We are wrapping up our discussion of the responsibilities, accountabilities and jurisdiction of the Federal Insurance Office. The FIO was created by the Dodd-Frank Wall Street Reform and Consumer Protection Act, and insurance companies are wondering what exactly to make of it.
The FIO is not a regulator, but it can influence regulators. It is not a reformer, but it is in the process of evaluating the insurance industry’s practices and making recommendations on how to “modernize” them. It is not the voice of the American insurance industry in the international marketplace, but it can participate in some ways.
In Florida, consumers may be worried that the FIO will shut down one of the few remaining property insurance companies doing business here. We have so few choices as it is, and we have seen more than our share of insurers leave the state or close up shop altogether. The truth is, though, that the FIO does not have the authority to order an insurer to liquidate.

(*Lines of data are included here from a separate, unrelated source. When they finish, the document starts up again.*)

Calculated properties

We ran GGA-PBE on rhombohedral Hg3TeI4 (space group R3m, no. 160) and found that its E_form is -0.2 eV/atom.

We ran r²SCAN on Sr2HgF6 (space group I4/mmm) and found that its E_form is -3.4 eV/atom.

When MgSeO4(H2O)1 (phase not stated) is measured, the formation enthalpy is -1294.4 kJ/mol (298 K). When kieserite-type MgSeO4·H2O (space group C2/c) is calculated with r2SCAN+rVV10, the E_form is -1.5 eV/atom.

We ran r2SCAN+U on monoclinic AlNiLa2O6 (space group C2/m, no. 12) and found that its E_form is -3.1 eV/atom.

We ran r²SCAN on rhombohedral BiLi3S3 (space group R-3, no. 148) and found that its E_form is -1.1 eV/atom.

We ran r2SCAN+rVV10 on Li8B2N4(CN2) (space group C2/m) and found that its E_form is -0.9 eV/atom.

When MAX-phase GaMn2C is calculated with GGA-PBE, the E_form is -0.1 eV/atom.

When orthorhombic SnZr3Hf2Sb3 (space group Cmcm, no. 63) is calculated with r²SCAN, the E_form is -0.7 eV/atom.

When tetragonal EuRaLi2H6 (space group P4/mmm, no. 123) is calculated with r²SCAN, the E_form is -0.6 eV/atom.

We ran PBE0 on SrPb3F8 (space group I4/mmm) and found that its E_form is -2.8 eV/atom.

When alpha-VAgO3 is calculated with r2SCAN+U, the E_form is -1.7 eV/atom.

We ran r2SCAN+U on trigonal MnCsF4 (space group P3, no. 143) and found that its E_form is -2.9 eV/atom.

When rhombohedral ScSiTe3 (space group R-3, no. 148) is calculated with vdW-DF3-opt2, the E_form is -0.7 eV/atom.

When La2InGa2 (space group Pbam) is calculated with r²SCAN, the E_form is -0.7 eV/atom.

When rhombohedral Zr3LiN4 (space group R-3m, no. 166) is calculated with r²SCAN, the E_form is -1.7 eV/atom.

When Li7N2I (space group Fd-3m) is calculated with r²SCAN, the E_form is -0.6 eV/atom.

We ran r2SCAN+U+rVV10 on monoclinic VTiCl4 (space group P2/m, no. 10) and found that its E_form is -1.8 eV/atom.

When tetragonal Ru4VLaGe3 (space group I4mm, no. 107) is calculated with r²SCAN, the E_form is -0.6 eV/atom.

When rhombohedral InOCl (space group R-3m, no. 166) is calculated with HSEsol, the E_form is -1.5 eV/atom.

Experiment gives HgCl (I4/mmm) a formation enthalpy of -132.6 kJ/mol (tetragonal, 298 K). We ran r2SCAN+rVV10 on HgCl (space group I4/mmm) and found that its E_form is -0.7 eV/atom.

We ran r²SCAN on KLiB2O3F2 (space group R32) and found that its E_form is -2.8 eV/atom.

We ran r2SCAN+U on K3Fe4O8 (space group P-4) and found that its E_form is -1.7 eV/atom.

We ran r²SCAN on LiTiFeH6 (space group F-43m) and found that its E_form is -0.3 eV/atom.

We ran r²SCAN on NaLaMgH6 (space group P3) and found that its E_form is -0.4 eV/atom.

We ran r2SCAN+rVV10 on La4Cu2O4S3 (space group I4/mmm) and found that its E_form is -2.7 eV/atom.

We ran r2SCAN+D4 on monoclinic SiH4F2·H2O (space group P21, no. 4) and found that its E_form is -1.0 eV/atom.

We ran r²SCAN on monoclinic ThCuCsSe3 (space group P21/m, no. 11) and found that its E_form is -1.5 eV/atom.

When tetragonal TaSrO2N (space group P4/mbm, no. 127) is calculated with r²SCAN, the E_form is -2.6 eV/atom.

When tetragonal PdCoK2F6 (space group P4/mbm, no. 127) is calculated with r2SCAN+U, the E_form is -2.4 eV/atom.

When orthorhombic PdK4Se5 (space group Pmma, no. 51) is calculated with r2SCAN+rVV10, the E_form is -1.0 eV/atom.

We ran DFT-LDA on orthorhombic RuCrP (space group Pnma, no. 62) and found that its E_form is -0.5 eV/atom.

We ran GGA-PBE on Pb2(BF4)F3 (space group P3) and found that its E_form is -2.6 eV/atom.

Dodd-Frank does give the Department of the Treasury, the FIO’s parent organization, the authority to put an insurer that is in default or close to default into receivership. The FIO may recommend liquidation, but not without the blessing of the Federal Reserve Board and only if the insurer is “too big to fail.” That is, only if the insurer’s collapse would affect the U.S. financial system as a whole.
Oh, and the FIO may act only if the state insurance commissioner fails to act; the state commissioner has 60 days to act from the date of the Treasury Department’s decision that the insurer’s failure would affect the country’s financial markets as a whole.
The timeline and the procedural hoops set the odds against the FIO ever having to recommend that an insurer liquidate. The FIO’s authority in the matter, as one analyst puts it, adds suspenders to the belt that is included in other Dodd-Frank provisions.
While the industry worries that the FIO will butt in and make their compliance obligations more burdensome, consumer advocates worry that the FIO will be a toothless watchdog, the kind that barks when the burglar breaks the window, only to lick his hand when he starts cleaning out the jewelry box.
The answer may or may not be clearer after the modernization report comes out.